Tuesday 10 July 2012 20.37
Owen Corrigan said he did not remember what he was doing on the day two senior RUC members were killed by the IRA
Owen Corrigan said he did not remember what he was doing on the day two senior RUC members were killed by the IRA

A former detective sergeant has denied playing the "green card" at the Smithwick Tribunal by accusing the British authorities of conspiring to prove garda collusion with the IRA.

Owen Corrigan also said he never met Freddie Scappaticci, a man who denies being in the IRA's internal security unit known as the Nutting Squad and a top British agent at the same time.

Mr Corrigan, who was a detective sergeant in Dundalk for years, said "I wouldn't know him from Adam."

Mr Corrigan is one of three former garda sergeants being investigated by the Smithwick Tribunal to see if they passed information to the IRA, which led to the deaths of RUC Chief Supt Harry Breen and Supt Bob Buchanan.

They died in an ambush just minutes after leaving a meeting in Dundalk Garda Station in March 1989.

The witness, along with Finbarr Hickey and Leo Colton, deny the allegation.

Mr Corrigan told Justin Dillon, counsel for the Tribunal, that he could not recall what he was doing on the day the two RUC men were murdered.

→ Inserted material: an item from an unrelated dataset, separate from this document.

comes nearest: it has 3 As at 2.43 to 2.47 Å and 4 Te at 2.58 to 2.80 Å, and one Te atom has moved 0.9 Å away from it.", "The defect's own relaxation in DD-RSH-CAM gained 0.04 eV at +4, 0.03 eV at +3, 0.02 eV at +2, 0.02 eV at +1, 0.03 eV at 0, 0.04 eV at −1 and 0.03 eV at −2.", "At a charge of +4, +2, 0, −1 and −2 at least one starting structure didn't settle, or rearranged the whole cell, and is left out. Where Ru has a partly filled d or f shell, its levels are less sure, since its starting structures and spins come from semilocal functionals, and a hybrid too can misplace such a shell. At a charge of +3 the search's last stage found a form 0.3 eV lower in PBEsol. It isn't counted, since it distorted the crystal as a whole or didn't settle in r²SCAN+rVV10, so such a state isn't ruled out, and the energy and levels at that charge may be off by as much. Not every starting structure settled in the search for a distortion that traps an electron at a charge of +4, so a lower state at a charge of +3 may have been missed."]}, "run_times": ["HSE06 single point, with a search for lower states, in our DFT code, 2 runs (50 to 51 atoms): 130 to 330 s each on 8 vCPUs (AMD EPYC).", "HSE06 relaxation, with a search for lower states, in our DFT code, 9 runs (50 to 51 atoms): 278 to 3,044 s each on 8 vCPUs (AMD EPYC, Intel Xeon).", "HSE06 band edges of the host in our DFT code (10 atoms): 84 s on 16 vCPUs (Intel Xeon).", "DD-RSH-CAM single point, with a search for lower states, in our DFT code (50 atoms): 473 s on 8 vCPUs (Intel Xeon).", "DD-RSH-CAM relaxation, with a search for lower states, in our DFT code, 8 runs (50 to 51 atoms): 727 to 2,415 s each on 8 vCPUs (AMD EPYC, Intel Xeon).", "DD-RSH-CAM band edges of the host in our DFT code (10 atoms): 95 s on 16 vCPUs (Intel Xeon).", "HSE06 single point of a reference in our DFT code (2 atoms): 35 s on 8 vCPUs (AMD EPYC).", "r²SCAN+rVV10 single point, with a search for lower states, in our DFT code, 4 runs (50 to 51 atoms): 79 to 179 s each on 8 vCPUs (AMD EPYC, Intel Xeon).", "r²SCAN+rVV10 single point of a reference in our DFT code (2 atoms): 4 s on 8 vCPUs (AMD EPYC)."]}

Under cross examination by Neil Rafferty, counsel for former British agent Peter Keeley, the witness denied that he was involved in collusion with the IRA or that he was a smuggler or engaged in insurance fraud.

The Tribunal had earlier heard Mr Keeley claim he was in a car with IRA leader, Anthony 'Mooch' Blair when Mr Corrigan got into the car and passed information to them.

Mr Corrigan vehemently denies that ever happened and has described Mr Keeley as a "fantasist."

Mr Corrigan said the Smithwick Tribunal was set up as a result of a British conspiracy to prove there was garda collusion with the IRA.

He claims this was done to “take the heat” out of demands for investigations into the collusion in Northern Ireland.

Mr Rafferty put it to the witness that he was making all this up.

"It is the oldest trick in Irish political life, when the going gets tough to play the orange or green card.

By blaming it all on a big bad British conspiracy you're playing the green card," he said.

Mr Corrigan denied that is the case and said he was telling the truth.

The witness was also asked about Francie Tiernan, who was kidnapped along with Mr Corrigan by the IRA from a Drogheda hotel.

The former detective sergeant said he was aware Mr Tiernan was involved in smuggling and insurance scams but he was not a member of the Provisional IRA, a claim which had been made earlier by a former Garda Chief Superintendent.

Mr Corrigan's evidence resumes on Thursday.